> [YOUR ASSIGNMENT]: Check these three statements against the text on retail media incrementality below, answering yes or no for each and quoting the exact words that decide it. 1. The controls in the Synthetic Control approach are drawn from the same retailer. 2. For the packaged food brand, Walmart showed a higher incremental lift than Amazon. 3. One test paused retail ads in a handful of matched regions.
*** TEXT FOR ANALYSIS ***
Director of Demand Generation & Content at Thrive Internet Marketing Agency
Answered 3 months ago
Incrementality across Amazon, Walmart, and Instacart works best when measured at the SKU x retailer level using a Synthetic Control approach. Instead of leaning on last-click logic, this method builds a counterfactual for each advertised SKU within each retail network, using a weighted blend of similar SKUs that were not advertised during the same window. Those controls come from the same retailer, same category, similar price bands, seasonality, and historical velocity. Because the comparison lives inside each retail ecosystem, the read reflects true demand lift rather than media proximity to conversion, and it stays insulated from regional quirks that often distort geo tests. This structure avoids geo bias because it never relies on ZIP codes or regional holdouts where retailer coverage, delivery speed, or store density varies. Every SKU competes against its own synthetic twin drawn from national sales patterns inside the same platform. That makes Amazon results comparable to Walmart or Instacart without forcing artificial geographic splits that never behave the same across networks. The outcome is a clean answer to one question advertisers care about: what sales would have happened anyway for this exact product at this exact retailer. One example from our agency involved a packaged food brand running always-on sponsored placements across Amazon and Walmart. Last-click reports suggested strong performance on both, yet the synthetic control showed a different story. Amazon delivered a 14 percent incremental lift at the SKU level, while Walmart landed closer to 4 percent, with most volume reflecting baseline demand. Budget allocation changed the following quarter, favoring Amazon for conquesting and Walmart for coverage, and total incremental revenue rose without increasing spend.
The only way we've found to get real incrementality on retail media is to stop trusting platform-reported last click and force some kind of control into the system. For Amazon, Walmart, and Instacart, we lean on geo splits or time-based holdouts where a portion of demand is intentionally left unexposed, even if it makes people nervous. One test that gave us confidence was pausing retail ads in a handful of matched regions while keeping everything else constant, then watching what happened to total sales, not just attributed sales. What surprised people was that some "top-performing" campaigns barely moved the needle once you removed last-click bias. The big lesson was that incrementality shows up in lift against a baseline, not in a dashboard that's paid to take credit. If you're not willing to let a slice of demand go dark temporarily, you're guessing, not measuring.
*** End of TEXT FOR ANALYSIS ***
*** PROVIDED DATA ***
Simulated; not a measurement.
{"molecule": "WCp2H", "what": "How bis(cyclopentadienyl)hydridotungsten ionises, takes up an electron and breaks into ions, in the gas", "formula": "C10H11W", "ligands": {"Cp": "cyclopentadienyl"}, "about": "Each species is calculated as one molecule in vacuum, in its lowest form found. Molecules are chosen to fill series, and some have never been made.", "series": ["The ions of MCp2H, in the gas", "The ions of WHX2, in the gas", "The ions of WCpₙH, in the gas", "The ions of WCp₃₋ₙHₙ, in the gas", "The ions of WCp2Hₙ, in the gas", "Ions by the loss of Cp from MCp2H, in the gas", "Ions by the loss of X from WHX2, in the gas", "Ions by the loss of Cp from WCp2Hₙ, in the gas", "Ions by the loss of H from MCp2H, in the gas", "Ions by the loss of H from WHX2, in the gas", "Ions by the loss of H from WCpₙH, in the gas", "Ions by the loss of H from WCp₃₋ₙHₙ, in the gas"], "method": {"program": "PySCF 2.15.1, with density fitting. Our own code converges most of its orbitals, by direct minimisation, moves the atoms, and does some of its sums in a faster order.", "structures": "Relaxed in ωB97X-D3(BJ) and def2-TZVP (def2-SVP on C and H past 12 atoms), with core potentials beyond Kr, and with diffuse s and p functions for an anion. Differences of its forces gave the harmonic vibrations.", "search": "A neutral's shapes, conformers and spins were searched with the learned potential OrbMol-v2, and then with DFT. Each ion was relaxed in its likely spins, first in def2-SVP, from the neutral's structure, from forms that the potential proposed and, with up to 8 atoms, from stretched and bent ones. It's the lowest form that any start reached, even if its bonds changed. Other isomers weren't searched for, and may lie lower.", "energies": "Differences of single points on those structures, with all electrons and scalar relativity (X2C), in x2c-TZVPPall with diffuse s, p and d functions (on H, x2c-TZVPall with a diffuse s). Each electronic state is the lowest found in ωB97X-D3(BJ), and the other methods start from it. Open shells are unrestricted, and so is a singlet where that was found to lower it. The main method is ωB97M-V, whose VV10 term is added after convergence, and B2GP-PLYP is a double hybrid. Each species has the spin that is lowest in ωB97M-V, unless all three other functionals put another lower. PBE0, and r²SCAN more so, tend to spread a hole or an extra electron too widely, which makes such ions too stable. An anion counts only if it holds its electron, in ωB97M-V and at its own structure, since the energy of one that doesn't depends on the basis.", "shared_terms": "Every method's value includes the same spin–orbit shift, from two-component X2C with Boettger's screening, in a split-valence basis, with 30% exact and 70% non-collinear Slater exchange, whose spin part is scaled where a transition metal's spin would otherwise change. In tests that scaling itself lowered a state by up to 0.14 eV (2% of an ionisation energy), and which states had it isn't recorded. The shift can also miss much of a degenerate level's lowering, which matters most in small radicals of heavy metals. Adiabatic values and thresholds are for 0 K, with the same unscaled zero-point energies. Vertical ones have none. An affinity is positive where the anion lies below the neutral.", "neutrals_whose_search_was_refined_in_PBE0-D3(BJ)_in_dft": ["WCp2H", "Cp", "WCp2"]}, "checks_against_measurements": ["On 24 measured vertical ionisation energies of transition metals' compounds (d⁰ and d¹⁰ halides and oxides, metallocenes and two carbonyls), ωB97M-V is off by a mean of 0.22 eV (2.3%), which passes the limit of 5% that was set beforehand, as do its trends. It had no case like this one, so this counts as unchecked.", "On 23 measured adiabatic ionisation energies of transition metals' compounds (small oxides, carbonyls, Cp compounds and three monofluorides), ωB97M-V is off by a mean of 0.22 eV (2.9%), which passes the limit of 5% that was set beforehand, as do its trends. It had no case like this one, so this counts as unchecked.", "On 35 measured adiabatic electron affinities of transition metals' compounds (mostly oxides and carbonyls, with only two halides), ωB97M-V is off by a mean of 0.21 eV (9.9%), which passes the limit of 12% that was set beforehand, as do its trends. That is provisional, since 1 more, among the largest, hadn't ended. Its mean signed error is -5.6%, and its largest is 0.82 eV. Its differences between related molecules are 34% off, and 68 of the 69 that are clearly not zero have the right sign. The other methods' mean errors are PBE0-D3(BJ) 9.5% on 35, r²SCAN-D4 10.9% on 35, B2GP-PLYP-D3(BJ) 18.6% on 35, CCSD(T) 4.9% on 30.", "On 14 measured vertical detachment energies (two thirds of them of metal halides' closed-shell anions), ωB97M-V is off by a mean of 0.13 eV (2.7%), but that is too few to judge. It gave no value for 1 more. Its mean signed error is -2.0%, and its largest is 0.22 eV. Its differences between related molecules are 17% off, and 5 of the 5 that are clearly not zero have the right sign. The other methods' mean errors are PBE0-D3(BJ) 11.1% on 14, r²SCAN-D4 15.0% on 14, B2GP-PLYP-D3(BJ) 5.4% on 14, CCSD(T) 1.2% on 14.", "On 16 measured thresholds of dissociative ionisation (of halomethanes, three hydrides and three carbonyls), ωB97M-V is off by a mean of 0.25 eV (2.1%), which passes the limit of 3% that was set beforehand, as do its trends. It had no case like this one, so this counts as unchecked.", "Vertical affinities and the other thresholds have no check of their own."], "check_of_the_search": "120 of these molecules, of up to 25 atoms, were drawn at random and calculated again from other starts, with twice the search. Of 63 main-group ones, 59 kept their ionisation energies and adiabatic affinity within 0.05 eV (about 0.5% of an ionisation energy), and in 1 a value changed by over 0.2 eV or only one search found the ion. Of 57 with a transition metal, 54 kept their ionisation energies and adiabatic affinity within 0.05 eV (about 0.5% of an ionisation energy), and in none a value changed by over 0.2 eV or only one search found the ion.", "check_in_a_second_code": "Psi4 1.11 repeated ωB97M-V's single points for 56 small molecules drawn at random, from its own first guess and with no search for the electronic state. Of 99 adiabatic ionisation energies and affinities, 88 agree within 0.02 eV (about 0.2% of an ionisation energy, or 1% of an affinity), and 9 differ by over 0.1 eV. In 8 of those Psi4's total energies are the higher, as they would be if it stopped in a higher state. The median difference is 0.3 meV. ", "ionisation": {"vertical_ionisation_energy": {"eV": {"ωB97M-V": 5.99, "PBE0-D3(BJ)": 6.01, "r²SCAN-D4": 6.06, "B2GP-PLYP-D3(BJ)": 6.12}, "agreement": "They agree on its sign, and span 0.13 eV (2% of ωB97M-V's).", "of_which_eV": {"spin–orbit": 0.0}}, "adiabatic_ionisation_energy": {"eV": {"ωB97M-V": 5.86, "PBE0-D3(BJ)": 5.89, "r²SCAN-D4": 5.94, "B2GP-PLYP-D3(BJ)": 5.98}, "agreement": "They agree on its sign, and span 0.12 eV (2% of ωB97M-V's).", "of_which_eV": {"zero-point": 0.04, "spin–orbit": 0.01}}, "the_ion's_relaxation_from_the_neutral's_structure_in_ωB97M-V_eV": -0.19, "the_orbital_that_is_emptied_in_ωB97M-V": {"percent_on": {"W 5d": 72, "C 2p": 27}, "rms_radius_Å": 1.7, "without_that_electron_it_is_a": "triplet"}}, "attachment": {"vertical_electron_affinity": {"eV": {"ωB97M-V": 0.33, "PBE0-D3(BJ)": 0.36, "r²SCAN-D4": 0.4, "B2GP-PLYP-D3(BJ)": 0.57}, "agreement": "They agree on its sign, and span 0.24 eV (73% of ωB97M-V's).", "of_which_eV": {"spin–orbit": -0.01}}, "adiabatic_electron_affinity": {"eV": {"ωB97M-V": 0.5, "PBE0-D3(BJ)": 0.54, "r²SCAN-D4": 0.58, "B2GP-PLYP-D3(BJ)": 0.76}, "agreement": "They agree on its sign, and span 0.26 eV (52% of ωB97M-V's).", "of_which_eV": {"zero-point": 0.1, "spin–orbit": -0.01}}, "anion's_vertical_detachment_energy": {"eV": {"ωB97M-V": 0.56, "PBE0-D3(BJ)": 0.6, "r²SCAN-D4": 0.63, "B2GP-PLYP-D3(BJ)": 0.81}, "agreement": "They agree on its sign, and span 0.25 eV (45% of ωB97M-V's).", "of_which_eV": {"spin–orbit": -0.02}}, "the_ion's_relaxation_from_the_neutral's_structure_in_ωB97M-V_eV": -0.06, "the_extra_electron's_orbital_in_the_relaxed_anion_in_ωB97M-V": {"percent_on": {"W 5d": 72, "C 2p": 17, "W 6s": 6}, "rms_radius_Å": 1.8, "without_that_electron_it_is_a": "doublet"}}, "breaking": {"a_threshold_is": "The least energy 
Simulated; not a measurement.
{"material": "amorphous Ge₄₀Se₆₀", "family": "selector and phase-change alloys", "design": {"base": "Ge", "second": "Se", "second_percent": 60, "third": null, "third_percent": 0, "fourth": null, "fourth_percent": 0}, "nominal_atomic_percent": {"Ge": 40.0, "Se": 60.0}, "method": "One cell of this glass, which learned potentials quenched from the melt and DFT then relaxed. One cell's values scatter about the glass's. The melts were cooled under a load, which was chosen to bring six trial glasses near their measured densities. So fast a quench leaves more disorder than a real glass has, and the composition may really crystallise or unmix. VASP then calculated the cells in r²SCAN+rVV10 at one k-point, without spin. A cell counts as relaxed if no force is over 0.15 eV/Å. A learned potential proposes how the ions follow a strain or a field, and directions in which it slides are pinned. That can leave one cell's modulus a fifth too high. The moduli are Voigt's averages, an upper bound. Neighbours are counted within 0.4 Å of the sum of their covalent radii but not across four-membered rings, and their means are over the atoms. The mean bond length averages each kind of bond's median. The formation energy is from the elements' crystals and molecules, whose runs had their own cutoff and k-meshes, with no correction. The electrons' responses are plain r²SCAN's. The spectrum is of independent electrons on a finer mesh, with the empty bands raised by HSE06's shift. Tauc's line is fitted where α is 100,000 to 400,000 per cm. The index is at 1550 nm, from that spectrum alone. The index leaves out the defects' absorption, below the Tauc gap or under 0.25 eV in r²SCAN. A nearly gapless cell's index can be a fifth from the others'.", "check_against_measurements": {"summary": "Against measurements on chalcogenide films and glasses, this method's mean error, and its root-mean-square error in a change, were: density 3% low and 4% (32 cases, and 1 with no value); Young's modulus 14% low and 20% (32 cases); index 7% high and 11% (18 cases); dielectric constant κ 4% high and 24% (8 cases, and 2 with no value); Tauc gap 22% low and 29% (27 cases). Over amorphous materials of all sorts, they were 1% high and 2% for 50 bond lengths, and 1% high and 13% for 53 coordination numbers. Between like materials the Tauc gap did no better than predicting no change. There were too few cases to judge dielectric constant κ. No formation energy or thermal conductivity was compared.", "properties": {"density": {"bar": "met", "least_change_taken_as_resolved": "10%"}, "Young's modulus": {"bar": "missed, with an error in a change of 20%, against a bar of 13% and 44% for predicting no change", "least_change_taken_as_resolved": "22%"}, "refractive index": {"bar": "missed, with an error in a change of 11%, against a bar of 3.5% and 22% for predicting no change", "least_change_taken_as_resolved": "13%"}, "mean bond length": {"bar": "missed, with an error in a change of 2.7% among films, against a bar of 2% and 22% for predicting no change", "least_change_taken_as_resolved": "4%"}, "mean coordination number": {"bar": "missed, with an error in a change of 13% (15% among films), against a bar of 10% and 69% for predicting no change", "least_change_taken_as_resolved": "17%"}}, "failed": {"Tauc gap, between like materials": "an error in a change of 29%, against a bar of 9% and 24% for predicting no change"}}, "atoms_in_the_cell": {"Ge": 40, "Se": 60}, "density_g_per_cm3": 4.531, "youngs_modulus_gpa": 25.193, "mean_coordination": 2.7, "mean_bond_length_angstrom": 2.408, "formation_energy_ev_per_atom": -0.189, "static_dielectric_constant": 14.042, "refractive_index": 2.815, "tauc_gap_ev": 1.33, "bulk_modulus_gpa": 17.387, "shear_modulus_gpa": 10.009, "electronic_dielectric_constant": 7.615, "hse06_gap_between_levels_at_gamma_ev": 1.635, "failures": [], "structure_from_the_learned_potential": {"cubic_cell_side_angstrom": 14.064, "positions_angstrom": {"Ge": [[7.811, 4.348, 1.858], [9.874, 0.074, 11.074], [6.191, 1.96, 7.471], [10.894, 10.291, 3.661], [6.432, 3.974, 9.82], [7.205, 7.261, 5.894], [7.235, 10.588, 7.83], [2.362, 7.96, 7.578], [8.573, 9.543, 13.488], [2.002, 3.055, 8.257], [7.907, 1.06, 4.457], [9.9, 3.615, 11.179], [12.671, 12.75, 3.998], [0.711, 13.315, 2.767], [1.966, 13.438, 13.383], [6.483, 10.948, 13.498], [13.658, 8.3, 1.614], [3.84, 5.42, 1.265], [4.434, 13.147, 2.601], [3.085, 10.018, 0.67], [1.405, 2.833, 12.437], [6.182, 7.71, 1.02], [2.264, 8.912, 9.827], [10.466, 7.346, 11.121], [12.99, 7.628, 4.844], [1.448, 5.911, 2.84], [2.811, 0.671, 7.441], [5.447, 7.607, 9.004], [10.176, 2.0, 0.456], [7.418, 13.49, 10.495], [0.44, 4.705, 6.216], [5.997, 12.89, 6.154], [2.233, 11.592, 7.736], [8.707, 10.743, 4.862], [10.419, 1.543, 4.284], [2.632, 2.128, 1.842], [10.288, 10.772, 10.692], [2.014, 5.047, 10.314], [9.433, 5.121, 4.418], [13.481, 9.019, 11.987]], "Se": [[2.42, 11.665, 2.87], [7.568, 12.731, 3.906], [14.015, 13.558, 0.549], [13.437, 5.064, 4.113], [5.398, 11.048, 1.59], [1.13, 13.262, 6.497], [10.623, 10.636, 13.069], [7.633, 3.016, 11.627], [1.026, 8.336, 3.561], [0.037, 10.036, 0.193], [13.65, 3.079, 7.612], [9.998, 5.209, 2.104], [10.542, 14.047, 13.407], [9.486, 11.108, 7.03], [0.032, 6.14, 0.852], [7.917, 11.036, 10.322], [6.488, 5.446, 0.169], [1.625, 1.211, 3.77], [10.87, 3.963, 13.324], [2.811, 9.865, 6.21], [8.299, 8.613, 1.608], [6.709, 9.512, 4.901], [4.394, 3.429, 2.653], [4.217, 6.534, 7.275], [7.883, 2.058, 1.2], [7.34, 4.063, 7.625], [11.495, 12.643, 10.059], [4.659, 7.339, 2.736], [2.858, 11.422, 12.669], [0.245, 6.893, 7.312], [0.81, 3.058, 0.683], [7.878, 0.318, 7.11], [4.684, 1.186, 5.744], [1.616, 7.621, 11.637], [11.976, 0.279, 5.591], [10.846, 1.905, 9.892], [3.791, 0.498, 0.479], [11.125, 12.195, 2.276], [5.593, 5.993, 10.757], [5.214, 8.788, 13.116], [10.59, 3.509, 5.679], [3.427, 3.937, 12.038], [4.563, 9.617, 9.935], [12.657, 10.665, 5.235], [13.981, 4.114, 11.216], [6.333, 13.141, 12.705], [11.435, 8.188, 2.57], [12.087, 7.107, 12.766], [11.105, 8.933, 9.464], [3.975, 12.962, 8.669], [2.659, 4.018, 6.028], [4.917, 2.144, 9.478], [10.171, 5.448, 9.705], [1.38, 0.64, 11.479], [7.66, 8.12, 8.317], [11.72, 1.843, 2.271], [9.704, 7.122, 5.603], [7.094, 4.597, 4.11], [8.284, 7.749, 11.951], [0.852, 10.78, 9.485]]}}, "structure_relaxed_by_dft": {"cubic_cell_side_angstrom": 14.096, "positions_angstrom": {"Ge": [[7.817, 4.348, 1.893], [9.86, 0.084, 11.081], [6.192, 1.906, 7.501], [10.906, 10.319, 3.656], [6.411, 3.964, 9.844], [7.285, 7.335, 5.913], [7.266, 10.707, 7.847], [2.414, 7.97, 7.589], [8.587, 9.476, 13.563], [1.951, 3.068, 8.314], [7.948, 1.068, 4.446], [9.845, 3.625, 11.203], [12.717, 12.794, 4.001], [0.723, 13.337, 2.802], [2.027, 13.435, 13.462], [6.56, 10.928, 13.616], [13.66, 8.377, 1.576], [3.738, 5.463, 1.364], [4.452, 13.187, 2.628], [3.194, 9.983, 0.686], [1.457, 2.803, 12.463], [6.182, 7.643, 1.076], [2.315, 8.898, 9.847], [10.433, 7.359, 11.115], [13.047, 7.695, 4.838], [1.406, 5.959, 2.78], [2.825, 0.679, 7.445], [5.504, 7.619, 8.975], [10.183, 2.022, 0.445], [7.38, 13.56, 10.592], [0.455, 4.726, 6.213], [5.933, 12.908, 6.063], [2.256, 11.592, 7.737], [8.74, 10.802, 4.85], [10.457, 1.583, 4.248], [2.626, 2.127, 1.874], [10.274, 10.795, 10.743], [2.032, 5.057, 10.328], [9.445, 5.181, 4.426], [13.526, 8.985, 11.939]], "Se": [[2.439, 11.709, 2.906], [7.642, 12.789, 3.826], [0.004, 13.605, 0.567], [13.479, 5.13, 4.11], [5.438, 11.056, 1.662], [1.077, 13.287, 6.61], [10.59, 10.615, 13.13], [7.587, 3.003, 11.683], [1.054, 8.394, 3.497], [0.02, 10.036, 0.076], [13.614, 3.19, 7.657], [9.998, 5.235, 2.104], [10.612, 0.04, 13.393], [9.536, 11.18, 7.024], [14.059, 6.2, 0.822], [7.908, 11.102, 10.344], [6.48, 5.4, 0.19], [1.592, 1.226, 3.797], [10.81, 4.01, 13.35], [2.814, 9.869, 6.196], [8.304, 8.576, 1.657], [6.743, 9.558, 4.88], [4.336, 3.467, 2.732], [4.28, 6.555, 7.217], [7.909, 2.019, 1.309], [7.378, 3.989, 7.674], [11.532, 12.658, 10.175], [4.692, 7.303, 2.84], [2.975, 11.45, 12.736], [0.267, 6.946, 7.277], [0.85, 3.09, 0.665], [7.843, 0.211, 7.142], [4.718, 1.215, 5.699], [1.639, 7.605, 11.668], [12.051, 0.346, 5.553], [10.807, 1.942, 9.884], [3.835, 0.538, 0.494], [11.156, 12.237, 2.276], [5.57, 5.999, 10.735], [5.185, 8.728, 13.231], [10.601, 3.563, 5.676], [3.463, 3.953, 12.062], [4.608, 9.598, 9.968], [12.686, 10.712, 5.235], [14.044, 4.035, 11.209], [6.535, 13.158, 12.93], [11.444, 8.222, 2.562], [12.149, 7.04, 12.656], [11.07, 8.964, 9.463], [4.049, 12.943, 8.593], [2.653, 3.98, 6.043], [4.878, 2.157, 9.493], [9.998, 5.468, 9.72], [1.445, 0.585, 11.548], [7.718, 8.205, 8.305], [11.755, 1.856, 2.231], [9.778, 7.174, 5.641], [7.095, 4.691, 4.128], [8.25, 7.754, 11.977], [0.901, 10.775, 9.511]]}}, "run_times": ["melt and quench on a learned NEP in LAMMPS, and an anneal on PET-MAD-S 1.6, 6 runs (100 atoms): 774 to 871 s each on 4 vCPUs (AMD EPYC, Intel Xeon).", "r²SCAN+rVV10 relaxation in VASP, 6 runs (100 atoms): 410 to 1,213 s each on 16 vCPUs (AMD EPYC, Intel Xeon).", "r²SCAN response to a field in VASP, 4 runs (100 atoms): 909 to 3,490 s each on 16 vCPUs (AMD EPYC, Intel Xeon).", "r²SCAN+rVV10 force constants in VASP, 4 runs (100 atoms): 427 to 742 s each on 16 vCPUs (AMD EPYC, Intel Xeon).", "r²SCAN+rVV10 elastic constants in VASP, 6 runs (100 atoms): 644 to 2,364 s each on 16 vCPUs (AMD EPYC, Intel Xeon).", "HSE06 levels in VASP, 4 runs (100 atoms): 181 to 262 s each on 16 vCPUs (AMD EPYC, Intel Xeon).", "r²SCAN optical spectrum in VASP, 4 runs (100 atoms): 479 to 641 s each on 16 vCPUs (AMD EPYC, Intel Xeon)."]}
*** End of PROVIDED DATA ***
> [YOUR RESPONSE]:
1. Yes: "Those controls come from the same retailer, same category, similar price bands, seasonality, and historical velocity."
2. No: "Amazon delivered a 14 percent incremental lift at the SKU level, while Walmart landed closer to 4 percent".
3. Yes: "One test that gave us confidence was pausing retail ads in a handful of matched regions while keeping everything else constant".